In the ISBN Visualization text below, why does it suggest getting pnpm through corepack? Answer in one to three sentences.

> **STUDY TEXT**
◆ ◆ ◆ ◆
ISBN Visualization

Please read https://phiresky.github.io/blog/2025/visualizing-all-books-in-isbn-space/ for the live version and description of this project

Screenshots:

Setup

Fetch the main repo and (if you want) the precomputed data.

# code
git clone [email protected]:phiresky/isbn-visualization.git
# precomputed prefix data
git clone [email protected]:phiresky/isbn-visualization-json.git
# precomputed png datasets
git clone [email protected]:phiresky/isbn-visualization-images.git
cd isbn-visualization
mkdir public
ln -s $PWD/../isbn-visualization-images public/images
ln -s $PWD/../isbn-visualization-json/prefix-data public/prefix-data

Then install the JS dependencies. You'll need pnpm. The easiest way is corepack, which is bundled with nodejs:

corepack enable
pnpm install
# run in dev mode (WARNING: perf in dev mode is worse than prod mode!)
pnpm run dev
# build in prod mode
pnpm run build
# serve from any static http server (example)
cd dist && python3 -m http.server

Preprocessing scripts

This repo contains a few scripts to generate the relevant data for the web viewer.

`scripts/gen-prefixes.ts`

This script generates the json files representing the groups/publisher ranges.

Input: isbngrp_records.jsonl.seekable.zst
Output: public/prefix-data/*.json (split by size), data/prefix-data.json (the full data)

pnpm tsx scripts/gen-prefixes.ts .../aa_meta__aacid__isbngrp_records__20240920T194930Z--20240920T194930Z.jsonl.seekable.zst
# compress them with zopfli (if you don't want to install zopfli, use `gzip -9 public/prefix-data/*.json`)
scripts/minify-prefix-data.sh

`scripts/rarity`

This one written in Rust for performance. You'll need the Rust compiler.

Input: aa_metaaacidworldcat__20241230T203056Z--20241230T203056Z.jsonl.seekable.zst
Output: data/library_holding_data.sqlite3

cd scripts/rarity
export RUSTFLAGS="-C target-cpu=native"
cargo run --release -- ~/Downloads/annas_archive_meta__aacid__worldcat__20241230T203056Z--20241230T203056Z.jsonl.seekable.zst

It takes 20min-1h to process the 250GByte source file.

`scripts/write-images`

This script generates the png datasets.

Use pnpm tsx scripts/write-images list to list datasets:

Special datasets: [ 'publishers', 'all', 'rarity' ]
Normal datasets: [...depends on
]

The syntax is pnpm tsx scripts/write-images [dataset] [zoom-level|all]

Use all to generate all zoom levels from 1-4.

Input:

for the all and normal datasets: data/aa_isbn13_codes_20241204T185335Z.benc.zst (or set env var INPUT_BENC=path)
for the publisher dataset: data/prefix-data.json (generated by scripts/gen-prefixes.ts, or set env var INPUT_PREFIX_DATA=path)
for the rarity dataset: data/library_holding_data.sqlite3 (generated by scripts/rarity or set env var INPUT_HOLDING_SQLITE=path)

Output:

public/images/tiled/[dataset]/zoom-{1,2,3,4}/*.png
public/images/tiled/[dataset]/written.json with the list of images (only if zoom level=all)
public/images/tiled/[dataset]/stats.json

# you might want to run some these in parallel, each takes a 1-10 minutes.
◆ ◆ ◆ ◆
> **EXERCISE DATA**
"BEEF-vdW": 3.09, "r²SCAN+rVV10": 3.5}, {"member": "Rh at 0.0 and 3.7 Å in Rh(100)", "rev-vdW-DF2": -0.57, "RPBE": -0.59, "BEEF-vdW": -0.61, "r²SCAN+rVV10": -0.67}, {"member": "Rh at 0.0 and 4.3 Å in Rh(111)", "rev-vdW-DF2": -0.54, "RPBE": -0.57, "BEEF-vdW": -0.62, "r²SCAN+rVV10": -0.66}, {"member": "Rh at 0.0 and 4.5 Å in Rh(211)", "rev-vdW-DF2": -0.53, "RPBE": -0.55, "BEEF-vdW": -0.61, "r²SCAN+rVV10": -0.65}, {"member": "Rh at 0.0 and 5.2 Å in Rh(110)", "rev-vdW-DF2": -0.73, "RPBE": -0.75, "BEEF-vdW": -0.81, "r²SCAN+rVV10": -0.88}, {"member": "Rh at 0.2 and 4.3 Å in RhAl(110)", "note": "The state at 2.3 Å isn't the lowest that was found. A structure with one of the film's atoms moved by over 1.5 Å lies 0.77 eV lower, in rev-vdW-DF2 on the structures' mesh, and such structures weren't sought for themselves.", "rev-vdW-DF2": 3.64, "RPBE": 3.59, "BEEF-vdW": 3.69, "r²SCAN+rVV10": 3.98}, {"member": "Rh at 0.5 and 3.3 Å in MnP-type RhSi(011)", "note": "At 0.5 Å the guest lies 1.2 Å off the site, beside or over the vacancy, rather than in it. The state at 0.5 Å isn't the lowest that was found. A structure with the guest over 2.4 Å from the site lies 0.08 eV lower, in rev-vdW-DF2 on the structures' mesh, and such structures weren't sought for themselves. The state at 0.8 Å isn't the lowest that was found. A structure with the guest over 2.4 Å from the site lies 0.13 eV lower, in rev-vdW-DF2 on the structures' mesh, and such structures weren't sought for themselves. The state at 3.3 Å has a whole plane of the film shifted sideways by 0.3 Å, so its energy may depend on the slab's size. The state at 3.3 Å isn't the lowest that was found. A structure with one of the film's atoms moved by over 1.5 Å lies 0.13 eV lower, in rev-vdW-DF2 on the structures' mesh, and such structures weren't sought for themselves.", "rev-vdW-DF2": 2.69, "RPBE": 2.75, "BEEF-vdW": 2.86, "r²SCAN+rVV10": 2.96}, {"member": "Ru at 0.0 and 3.9 Å in Ru(10-15)", "rev-vdW-DF2": 0.24, "RPBE": 0.21, "BEEF-vdW": 0.18, "r²SCAN+rVV10": 0.14}, {"member": "Ru at 0.0 and 4.2 Å in Ru(0001)", "rev-vdW-DF2": 0.31, "RPBE": 0.28, "BEEF-vdW": 0.24, "r²SCAN+rVV10": 0.23}, {"member": "Ru at 0.0 and 4.2 Å in RuAl(110)", "rev-vdW-DF2": 1.01, "RPBE": 1.04, "BEEF-vdW": 1.09, "r²SCAN+rVV10": 0.96}, {"member": "Ru at 0.0 and 4.4 Å in Ru(10-11)", "rev-vdW-DF2": 0.28, "RPBE": 0.24, "BEEF-vdW": 0.2, "r²SCAN+rVV10": 0.18}, {"member": "Ru at 0.0 and 4.6 Å in Ru(10-10)", "rev-vdW-DF2": 0.33, "RPBE": 0.3, "BEEF-vdW": 0.26, "r²SCAN+rVV10": 0.25}, {"member": "Ru at 0.2 and 4.2 Å in CsCl-type RuSi(110)", "note": "The state at 2.2 Å isn't the lowest that was found. A structure with one of the film's atoms moved by over 1.5 Å lies 0.38 eV lower, in rev-vdW-DF2 on the structures' mesh, and such structures weren't sought for themselves.", "rev-vdW-DF2": 4.01, "RPBE": 4.03, "BEEF-vdW": 4.16, "r²SCAN+rVV10": 4.61}, {"member": "Ru at 1.3 and 4.3 Å in RuAl(100)", "note": "The state at 1.3 Å isn't the lowest that was found. A structure with the guest over 2.4 Å from the site lies 0.28 eV lower, in rev-vdW-DF2 on the structures' mesh, and such structures weren't sought for themselves.", "rev-vdW-DF2": 0.89, "RPBE": 0.94, "BEEF-vdW": 0.98, "r²SCAN+rVV10": 0.8}, {"member": "Sc at 0.0 and 4.8 Å in ScSi(010)", "note": "The state at 0.0 Å may be a magnet, as its test with spin gave no usable energy. The state at 2.6 Å may be a magnet, as its test with spin gave no usable energy. The state at 4.8 Å may be a magnet, as its test with spin gave no usable energy.", "rev-vdW-DF2": 3.13, "RPBE": 3.03, "BEEF-vdW": 3.17, "r²SCAN+rVV10": 3.58}, {"member": "Sc at 0.2 and 4.9 Å in Al₃Sc(111)", "rev-vdW-DF2": 2.97, "RPBE": 2.83, "BEEF-vdW": 3.02, "r²SCAN+rVV10": 3.38}, {"member": "Si at 0.0 and 3.2 Å in Mo₃Si(110)", "rev-vdW-DF2": 0.64, "RPBE": 0.71, "BEEF-vdW": 0.72, "r²SCAN+rVV10": 0.63}, {"member": "Si at 0.0 and 3.8 Å in CoSi₂(110)", "rev-vdW-DF2": 0.69, "RPBE": 0.72, "BEEF-vdW": 0.74, "r²SCAN+rVV10": 0.72}, {"member": "Si at 0.0 and 4.1 Å in NbSi₂(10-12)", "rev-vdW-DF2": 0.39, "RPBE": 0.46, "BEEF-vdW": 0.49, "r²SCAN+rVV10": 0.38}, {"member": "Si at 0.0 and 4.2 Å in CsCl-type RuSi(110)", "rev-vdW-DF2": 0.91, "RPBE": 0.98, "BEEF-vdW": 0.96, "r²SCAN+rVV10": 1.0}, {"member": "Si at 0.0 and 4.2 Å in MnP-type RhSi(011)", "rev-vdW-DF2": 0.63, "RPBE": 0.68, "BEEF-vdW": 0.66, "r²SCAN+rVV10": 0.64}, {"member": "Si at 0.0 and 4.2 Å in TaSi₂(10-12)", "rev-vdW-DF2": 0.46, "RPBE": 0.54, "BEEF-vdW": 0.58, "r²SCAN+rVV10": 0.46}, {"member": "Si at 0.0 and 4.4 Å in C54-TiSi₂(111)", "rev-vdW-DF2": 0.29, "RPBE": 0.35, "BEEF-vdW": 0.4, "r²SCAN+rVV10": 0.28}, {"member": "Si at 0.0 and 4.4 Å in CoSi(100)", "note": "The clean slab may be a magnet, as its test with spin gave no usable energy.", "rev-vdW-DF2": 0.96, "RPBE": 1.02, "BEEF-vdW": 1.04, "r²SCAN+rVV10": 1.04}, {"member": "Si at 0.0 and 4.4 Å in tetragonal MoSi₂(112)", "rev-vdW-DF2": 0.58, "RPBE": 0.66, "BEEF-vdW": 0.69, "r²SCAN+rVV10": 0.61}, {"member": "Si at 0.0 and 4.4 Å in tetragonal WSi₂(112)", "rev-vdW-DF2": 0.65, "RPBE": 0.74, "BEEF-vdW": 0.76, "r²SCAN+rVV10": 0.66}, {"member": "Si at 0.0 and 4.5 Å in IrSi(011)", "rev-vdW-DF2": 0.8, "RPBE": 0.85, "BEEF-vdW": 0.9, "r²SCAN+rVV10": 0.85}, {"member": "Si at 0.0 and 4.5 Å in hexagonal MoSi₂(10-11)", "rev-vdW-DF2": 0.63, "RPBE": 0.72, "BEEF-vdW": 0.75, "r²SCAN+rVV10": 0.65}, {"member": "Si at 0.0 and 4.5 Å in tetragonal MoSi₂(110)", "rev-vdW-DF2": 0.63, "RPBE": 0.71, "BEEF-vdW": 0.74, "r²SCAN+rVV10": 0.65}, {"member": "Si at 0.0 and 4.6 Å in C54-TiSi₂(131)", "note": "The state at 0.5 Å may be a magnet, as its test with spin gave no usable energy.", "rev-vdW-DF2": 0.27, "RPBE": 0.33, "BEEF-vdW": 0.38, "r²SCAN+rVV10": 0.26}, {"member": "Si at 0.0 and 4.6 Å in NiSi₂(111)", "rev-vdW-DF2": 0.43, "RPBE": 0.45, "BEEF-vdW": 0.46, "r²SCAN+rVV10": 0.53}, {"member": "Si at 0.0 and 4.9 Å in NiSi(111)", "rev-vdW-DF2": 0.46, "RPBE": 0.49, "BEEF-vdW": 0.49, "r²SCAN+rVV10": 0.47}, {"member": "Si at 0.0 and 5.0 Å in NiSi(010)", "rev-vdW-DF2": 0.48, "RPBE": 0.52, "BEEF-vdW": 0.53, "r²SCAN+rVV10": 0.49}, {"member": "Si at 0.0 and 5.1 Å in PtSi(011)", "rev-vdW-DF2": 0.47, "RPBE": 0.49, "BEEF-vdW": 0.46, "r²SCAN+rVV10": 0.47}, {"member": "Si at 0.0 and 5.6 Å in ZrSi₂(021)", "rev-vdW-DF2": 0.14, "RPBE": 0.22, "BEEF-vdW": 0.25, "r²SCAN+rVV10": 0.12}, {"member": "Si at 0.0 and 6.1 Å in CoSi₂(111)", "rev-vdW-DF2": 0.69, "RPBE": 0.73, "BEEF-vdW": 0.75, "r²SCAN+rVV10": 0.72}, {"member": "Si at 0.6 and 3.5 Å in δ-Ni₂Si(100)", "note": "The clean slab may be a magnet, as its test with spin gave no usable energy.", "rev-vdW-DF2": 0.74, "RPBE": 0.79, "BEEF-vdW": 0.79, "r²SCAN+rVV10": 0.8}, {"member": "Ta at 0.0 and 4.6 Å in Ta(110)", "rev-vdW-DF2": -0.36, "RPBE": -0.28, "BEEF-vdW": -0.25, "r²SCAN+rVV10": -0.5}, {"member": "Ta at 0.6 and 3.7 Å in ε-TaN(10-11)", "note": "At 0.6 Å the guest lies 1.0 Å off the site, beside or over the vacancy, rather than in it. The state at 3.7 Å isn't the lowest that was found. A structure with one of the film's atoms moved by over 1.5 Å lies 0.56 eV lower, in rev-vdW-DF2 on the structures' mesh, and such structures weren't sought for themselves.", "rev-vdW-DF2": 5.48, "RPBE": 5.15, "BEEF-vdW": 5.22, "r²SCAN+rVV10": 5.98}, {"member": "Ta at 0.8 and 4.2 Å in TaSi₂(10-12)", "note": "At 0.8 Å the guest lies 1.4 Å off the site, beside or over the vacancy, rather than in it. The state at 0.8 Å has one of the film's atoms 1.3 Å off its site, so its energy includes that rearrangement. The state at 3.3 Å isn't the lowest that was found. A structure with one of the film's atoms moved by over 1.5 Å lies 0.53 eV lower, in rev-vdW-DF2 on the structures' mesh, and such structures weren't sought for themselves.", "rev-vdW-DF2": 4.28, "RPBE": 4.3, "BEEF-vdW": 4.5, "r²SCAN+rVV10": 4.8}, {"member": "Ta at 1.3 and 4.0 Å in Al₃Ta(110)", "note": "At 1.3 Å the guest lies 1.4 Å off the site, beside or over the vacancy, rather than in it. At 4.0 Å the guest lies 1.1 Å off the site, beside or over the vacancy, rather than in it.", "rev-vdW-DF2": 2.19, "RPBE": 2.25, "BEEF-vdW": 2.41, "r²SCAN+rVV10": 2.76}, {"member": "Ti at 1.0 and 4.7 Å in C54-TiSi₂(111)", "note": "At 1.0 Å the guest lies 2.0 Å off the site, beside or over the vacancy, rather than in it.", "rev-vdW-DF2": 4.27, "RPBE": 4.2, "BEEF-vdW": 4.39, "r²SCAN+rVV10": 4.73}, {"member": "Ti at 1.3 and 4.0 Å in Al₃Ti(110)", "note": "At 1.3 Å the guest lies 1.4 Å off the site, beside or over the vacancy, rather than in it. At 4.0 Å the guest lies 1.4 Å off the site, beside or over the vacancy, rather than in it.", "rev-vdW-DF2": 1.93, "RPBE": 1.97, "BEEF-vdW": 2.14, "r²SCAN+rVV10": 2.32}, {"member": "Ti at 1.3 and 4.2 Å in γ-TiAl(110)", "rev-vdW-DF2": 0.11, "RPBE": 0.16, "BEEF-vdW": 0.23, "r²SCAN+rVV10": 0.17}, {"member": "W at 0.0 and 4.4 Å in W(110)", "rev-vdW-DF2": 1.13, "RPBE": 1.19, "BEEF-vdW": 1.22, "r²SCAN+rVV10": 1.17}, {"member": "W at 0.0 and 4.6 Å in W(100)", "rev-vdW-DF2": 1.5, "RPBE": 1.55, "BEEF-vdW": 1.59, "r²SCAN+rVV10": 1.53}, {"member": "W at 1.2 and 5.1 Å in tetragonal WSi₂(112)", "note": "At 1.2 Å the guest lies 1.4 Å off the site, beside or over the vacancy, rather than in it. The state at 1.2 Å has one of the film's atoms 1.4 Å off its site, so its energy includes that rearrangement. The state at 1.2 Å isn't the lowest that was found. A structure with the guest over 2.4 Å from the site lies 0.73 eV lower, in rev-vdW-DF2 on the structures' mesh, and such structures weren't sought for themselves. The state at 3.1 Å isn't the lowest that was found. A structure with one of the film's atoms moved by over 1.5 Å lies 0.13 eV lower, in rev-vdW-DF2 on the structures' mesh, and such structures weren't sought for themselves.", "rev-vdW-DF2": 3.91, "RPBE": 3.94, "BEEF-vdW": 4.11, "r²SCAN+rVV10": 4.51}, {"member": "Zr at 1.1 and 4.6 Å in ZrSi₂(021)", "note": "At 1.1 Å the guest lies 1.2 Å off the site, beside or over the vacancy, rather than in it. The state at 1.1 Å isn't the lowest that was found. A structure with one of the film's atoms moved by over 1.5 Å lies 0.14 eV lower, in rev-vdW-DF2 on the structures' mesh, and such structures weren't sought for themselves. The state at 4.6 Å isn't the lowest that was found. A structure with one of the film's atoms moved by over 1.5 Å lies 0.56 eV lower, in rev-vdW-DF2 on the structures' mesh, and such structures weren't sought for themselves.", "rev-vdW-DF2": 4.5, "RPBE": 4.43, "BEEF-vdW": 4.61, "r²SCAN+rVV10": 5.04}], "agreement": {"margin": 0.05, "all methods": {"on_each_member's_sign": {"agree": 88, "disagree": 0, "too_close_to_tell": 6}, "on_each_pair's_order": {"agree": 4119, "disagree": 32, "too_close_to_tell": 220}}, "RPBE against rev-vdW-DF2": {"on_each_member's_sign": {"agree": 90, "disagree": 0, "too_close_to_tell": 4}, "on_each_pair's_order": {"agree": 4188, "disagree": 0, "too_close_to_tell": 183}, "mean_difference": 0.0107, "mean_absolute_difference_as_percent_of_the_mean_size": 4.1, "mean_absolute_difference_in_changes_between_members_as_percent_of_their_mean_size": 4.5}, "BEEF-vdW against rev-vdW-DF2": {"on_each_member's_sign": {"agree": 90, "disagree": 0, "too_close_to_tell": 4}, "on_each_pair's_order": {"agree": 4162, "disagree": 8, "too_close_to_tell": 201}, "mean_difference": 0.0596, "mean_absolute_difference_as_percent_of_the_mean_size": 5.9, "mean_absolute_difference_in_changes_between_members_as_percent_of_their_mean_size": 5.3}, "r²SCAN+rVV10 against rev-vdW-DF2": {"on_each_member's_sign": {"agree": 88, "disagree": 0, "too_close_to_tell": 6}, "on_each_pair's_order": {"agree": 4156, "disagree": 24, "too_close_to_tell": 191}, "mean_difference": 0.111, "mean_absolute_difference_as_percent_of_the_mean_size": 10.8, "mean_absolute_difference_in_changes_between_members_as_percent_of_their_mean_size": 12.8}}}, {"quantity": "the energy at the outer site over that at the inner, in eV", "methods_and_checks": ["Plane-wave PAW DFT in VASP 6.6.1, with its usual datasets at 450 eV. rev-vdW-DF2 made the structures, from the proposals of the learned potential PET-MAD. RPBE, BEEF-vdW and r²SCAN+rVV10 are single points on those, with all lengths scaled to each one's own lattice. The face is an ideal one, in a small cell with no other defect, and energies are electronic unless they say otherwise. The outer site is that element's outermost, and the inner one the deepest that was calculated on the same sublattice, each with its depth under the face's outermost atoms. B, C, N, O, P, S, the halogens, Ga, As, In and Sb are counted from their hydrides less H2, H from H2, Mn from its free atom, and the rest from their solids. Our check against measurements, mostly quoted ones, had only lone atoms in pure metals, with no halogen and only two on a lattice site. It added the interstitials' zero-point energies. For the deepest H's energy against the enthalpy of solution in the bulk, in 13 cases (H), rev-vdW-DF2 was off by a mean 0.11 eV (26% of their mean size), and by 23% in the changes between them, which missed our mark. The first figure is 43% in RPBE, 54% in BEEF-vdW and 22% in r²SCAN+rVV10. 1 more hadn't ended. For the face's state against the deepest, beside the enthalpy of segregation, in 13 cases (C, S, Si and H), rev-vdW-DF2 was off by a mean 0.24 eV (21% of their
◆ ◆ ◆ ◆
> **ANSWER SPACE**
It calls corepack the easiest way to get pnpm. Corepack comes bundled with nodejs.